Cultural Sustainability requires legal frameworks that foster a culture of care, self-determination and reciprocity.

Law has a fundamental role in society. It is designed to maintain social order, resolve conflicts, and bring about change. It is often a paradox, and not always just or moral. Countless examples throughout history show it - laws enabling slavery, racial and gender inequality, hegemonic laws, colonial laws, laws legitimizing war and violence. Laws built on the principles of selfishness, elitism and greed. 

But it is also a powerful and transformative tool for those who want to change mindsets, systems and society. There are many such examples too. These examples do not involve a simple conversion of binaries - see the paradox of 'the commons' in contexts where it further amplifies systemic injustice - they involve challenging eurocentric universalism and legal paradigms that have been continuously reinforced in the anthropocene without radical transformation. 

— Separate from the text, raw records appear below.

Relaxed structures: Zn(0001) on SrHfO3(001) (orthorhombic perovskite structure)

The metal film is strained to fit the substrate, and the learned potential PET-MAD placed it. DFT then relaxed the substrate's upper half and the film's two nearest planes, with the rest of the film rigid.

The substrate's slab alone (16 Hf, 48 O and 16 Sr atoms), relaxed in r2SCAN+rVV10:
80
Lattice="5.781 8.1393 0 -5.781 8.1393 0 0 0 31.3495" pbc="T T F"
O -1.899 4.115 5.5
O -1.899 8.093 5.5
O 3.882 8.093 5.5
O -1.899 12.255 5.5
O 0.201 2.034 6.038
O 0.201 10.174 6.038
Sr -3.032 10.174 6.189
Sr 2.749 10.174 6.189
Sr -3.05 6.104 6.349
Sr 2.731 6.104 6.349
Hf -0.242 4.021 6.476
O 0.145 6.104 6.472
Hf -0.242 8.187 6.476
Hf 5.54 8.187 6.476
Hf -0.242 12.161 6.476
O 0.145 14.243 6.472
O 1.655 3.899 7.608
O -4.126 8.309 7.608
O 1.655 8.309 7.608
O 1.655 12.039 7.608
O -1.138 3.819 8.194
O -1.138 8.389 8.194
O 4.643 8.389 8.194
O -1.138 11.959 8.194
O -2.735 6.104 8.876
O 3.046 6.104 8.876
Sr 0.161 2.034 9.342
Hf 2.835 4.086 9.261
Sr -0.151 6.104 9.323
Hf -2.946 8.123 9.261
Hf 2.835 8.123 9.261
Sr 0.161 10.174 9.342
Hf 2.835 12.225 9.261
Sr -0.151 14.243 9.323
O -2.991 10.174 9.632
O 2.79 10.174 9.632
O 1.257 4.371 10.546
O -4.524 7.838 10.546
O 1.257 7.838 10.546
O 1.257 12.51 10.546
O -1.643 4.354 10.942
O -1.643 7.855 10.942
O 4.138 7.855 10.942
O -1.643 12.493 10.942
O -0.089 2.035 11.835
O -0.089 10.174 11.835
Sr -3.042 6.104 12.148
Sr 2.739 6.104 12.148
Sr -2.727 10.174 12.122
Sr 3.054 10.174 12.122
Hf -0.052 4.083 12.213
Hf -0.052 8.126 12.213
Hf 5.729 8.126 12.213
Hf -0.052 12.222 12.213
O 0.154 6.104 12.589
O 0.154 14.244 12.589
O 1.761 3.824 13.274
O -4.02 8.386 13.274
O 1.761 8.386 13.274
O 1.761 11.963 13.274
O -1.222 3.896 13.871
O -1.222 8.312 13.871
O 4.559 8.312 13.871
O -1.222 12.035 13.871
Hf 2.656 4.021 14.993
O -2.739 6.104 14.992
O 3.042 6.104 14.992
Hf -3.125 8.187 14.992
Hf 2.656 8.188 14.992
Hf 2.656 12.161 14.993
Sr -0.152 6.104 15.121
Sr -0.152 14.244 15.121
Sr -0.137 2.035 15.298
Sr -0.136 10.174 15.298
O -2.686 10.174 15.433
O 3.095 10.174 15.433
O 1.002 4.117 15.972
O -4.78 8.092 15.972
O 1.001 8.092 15.972
O 1.002 12.256 15.972

The strained film alone (64 Zn atoms), relaxed in r2SCAN+rVV10:
64
Lattice="5.781 8.1393 0 -5.781 8.1393 0 0 0 31.3495" pbc="T T F"
Zn -0.076 1.368 18.281
Zn -1.521 3.403 18.281
Zn 1.008 3.912 18.281
Zn -2.966 5.438 18.281
Zn -0.437 5.947 18.281
Zn 2.092 6.455 18.281
Zn 4.621 6.964 18.281
Zn -4.412 7.473 18.281
Zn -1.882 7.981 18.281
Zn 0.647 8.49 18.281
Zn 3.176 8.999 18.281
Zn -3.328 10.016 18.281
Zn -0.798 10.525 18.281
Zn 1.731 11.034 18.281
Zn -2.244 12.56 18.281
Zn 0.286 13.068 18.281
Zn -0.103 2.845 20.667
Zn -1.549 4.88 20.667
Zn 0.981 5.389 20.667
Zn 3.51 5.898 20.667
Zn -2.994 6.915 20.667
Zn -0.465 7.424 20.667
Zn 2.065 7.932 20.667
Zn 4.594 8.441 20.667
Zn -4.439 8.95 20.667
Zn -1.91 9.458 20.667
Zn 0.619 9.967 20.667
Zn 3.148 10.476 20.667
Zn -3.355 11.493 20.667
Zn -0.826 12.002 20.667
Zn 1.703 12.511 20.667
Zn 0.258 14.546 20.667
Zn -0.026 1.347 22.993
Zn -1.471 3.382 22.993
Zn 1.058 3.891 22.993
Zn -2.916 5.417 22.993
Zn -0.387 5.926 22.993
Zn 2.142 6.434 22.993
Zn 4.671 6.943 22.993
Zn -4.362 7.452 22.993
Zn -1.832 7.961 22.993
Zn 0.697 8.469 22.993
Zn 3.226 8.978 22.993
Zn -3.278 9.995 22.993
Zn -0.748 10.504 22.993
Zn 1.781 11.013 22.993
Zn -2.194 12.539 22.993
Zn 0.335 13.048 22.993
Zn -0.146 2.873 25.363
Zn 2.383 3.382 25.363
Zn -1.591 4.908 25.363
Zn 0.938 5.417 25.363
Zn 3.467 5.926 25.363
Zn -3.037 6.943 25.363
Zn -0.507 7.452 25.363
Zn 2.022 7.961 25.363
Zn 4.551 8.469 25.363
Zn -4.482 8.978 25.363
Zn -1.953 9.487 25.363
Zn 0.576 9.995 25.363
Zn 3.106 10.504 25.363
Zn -0.869 12.03 25.363
Zn 1.66 12.539 25.363
Zn 0.215 14.574 25.363
Relaxed structures: MgCd3Zn2O6

The Mg and Zn atoms of MgCd3Zn2O6 were arranged in different patterns on the sites that they share. All patterns used one cell of 24 atoms with 6 of these sites, and the atoms and the lattice relaxed.

MgCd3Zn2O6 (P3m1), P3m1 order with 25% unlike pairs, relaxed in PBE (VASP):
{"group": "P3m1", "cell": {"a": 3.446, "c": 17.058}, "sites": [["Cd", "1a", 0, 0, 0.3419], ["Cd", "1c", "2/3", "1/3", 0.1583], ["Cd", "1c", "2/3", "1/3", 0.8245], ["Mg", "1a", 0, 0, 0.6611], ["O", "1a", 0, 0, 0.2121], ["O", "1a", 0, 0, 0.5451], ["O", "1a", 0, 0, 0.8776], ["O", "1c", "2/3", "1/3", 0.0268], ["O", "1c", "2/3", "1/3", 0.3949], ["O", "1c", "2/3", "1/3", 0.6931], ["Zn", "1a", 0, 0, 0.9935], ["Zn", "1c", "2/3", "1/3", 0.5105]]}

MgCd3Zn2O6 (P3m1), P3m1 order with 12% unlike pairs, relaxed in PBE (VASP):
{"group": "P3m1", "cell": {"a": 3.445, "c": 34.123}, "sites": [["Cd", "1b", "1/3", "2/3", 0.3288], ["Cd", "1b", "1/3", "2/3", 0.8294], ["Cd", "1c", "2/3", "1/3", 0.0876], ["Cd", "1c", "2/3", "1/3", 0.4207], ["Cd", "1c", "2/3", "1/3", 0.5876], ["Cd", "1c", "2/3", "1/3", 0.9213], ["Mg", "1b", "1/3", "2/3", 0.0029], ["Mg", "1b", "1/3", "2/3", 0.1692], ["O", "1b", "1/3", "2/3", 0.0606], ["O", "1b", "1/3", "2/3", 0.2271], ["O", "1b", "1/3", "2/3", 0.3937], ["O", "1b", "1/3", "2/3", 0.561], ["O", "1b", "1/3", "2/3", 0.7284], ["O", "1b", "1/3", "2/3", 0.8944], ["O", "1c", "2/3", "1/3", 0.1532], ["O", "1c", "2/3", "1/3", 0.3023], ["O", "1c", "2/3", "1/3", 0.4863], ["O", "1c", "2/3", "1/3", 0.6533], ["O", "1c", "2/3", "1/3", 0.8029], ["O", "1c", "2/3", "1/3", 0.9869], ["Zn", "1b", "1/3", "2/3", 0.5032], ["Zn", "1b", "1/3", "2/3", 0.6701], ["Zn", "1c", "2/3", "1/3", 0.2445], ["Zn", "1c", "2/3", "1/3", 0.7451]]}

MgCd3Zn2O6 (P3m1), P3m1 order with 0% unlike pairs, relaxed in PBE (VASP):
{"group": "P3m1", "cell": {"a": 3.447, "c": 34.083}, "sites": [["Cd", "1b", "1/3", "2/3", 0.3285], ["Cd", "1b", "1/3", "2/3", 0.8294], ["Cd", "1c", "2/3", "1/3", 0.0881], ["Cd", "1c", "2/3", "1/3", 0.4204], ["Cd", "1c", "2/3", "1/3", 0.5874], ["Cd", "1c", "2/3", "1/3", 0.9212], ["Mg", "1b", "1/3", "2/3", 0.1695], ["Mg", "1c", "2/3", "1/3", 0.2439], ["O", "1b", "1/3", "2/3", 0.0616], ["O", "1b", "1/3", "2/3", 0.2273], ["O", "1b", "1/3", "2/3", 0.3935], ["O", "1b", "1/3", "2/3", 0.5608], ["O", "1b", "1/3", "2/3", 0.7283], ["O", "1b", "1/3", "2/3", 0.8944], ["O", "1c", "2/3", "1/3", 0.1539], ["O", "1c", "2/3", "1/3", 0.3018], ["O", "1c", "2/3", "1/3", 0.4861], ["O", "1c", "2/3", "1/3", 0.6532], ["O", "1c", "2/3", "1/3", 0.8029], ["O", "1c", "2/3", "1/3", 0.987], ["Zn", "1b", "1/3", "2/3", 0.0036], ["Zn", "1b", "1/3", "2/3", 0.5029], ["Zn", "1b", "1/3", "2/3", 0.67], ["Zn", "1c", "2/3", "1/3", 0.745]]}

Systems will not change until their legal fundamentals are challenged. This means integrating the principles of care, self-determination and reciprocity in legal systems. We have breakthroughs on the legal recognition of the rights of nature with countries like Ecuador, Bolivia, New Zealand and Panama granting legal personality to natural elements and ecosystems, advancements on the legal protection of animal rights, challenging animals' status as ‘mere things’ and legal property, and legal recognition of Indigenous and local community-centric self-governance concepts and worldviews (see the constitutional recognition of the notion of Buen Vivir in Ecuador  2008). We need to continue expanding legal concepts beyond binaries and focus on intersectionalities. The legal concept of custodianship for example, originating in laws that regulate relationships between minor children and caretakers, can be applied to human relationships with nature, territories and knowledge. It can simultaneously foster self-governance and localism while nurturing global wellbeing.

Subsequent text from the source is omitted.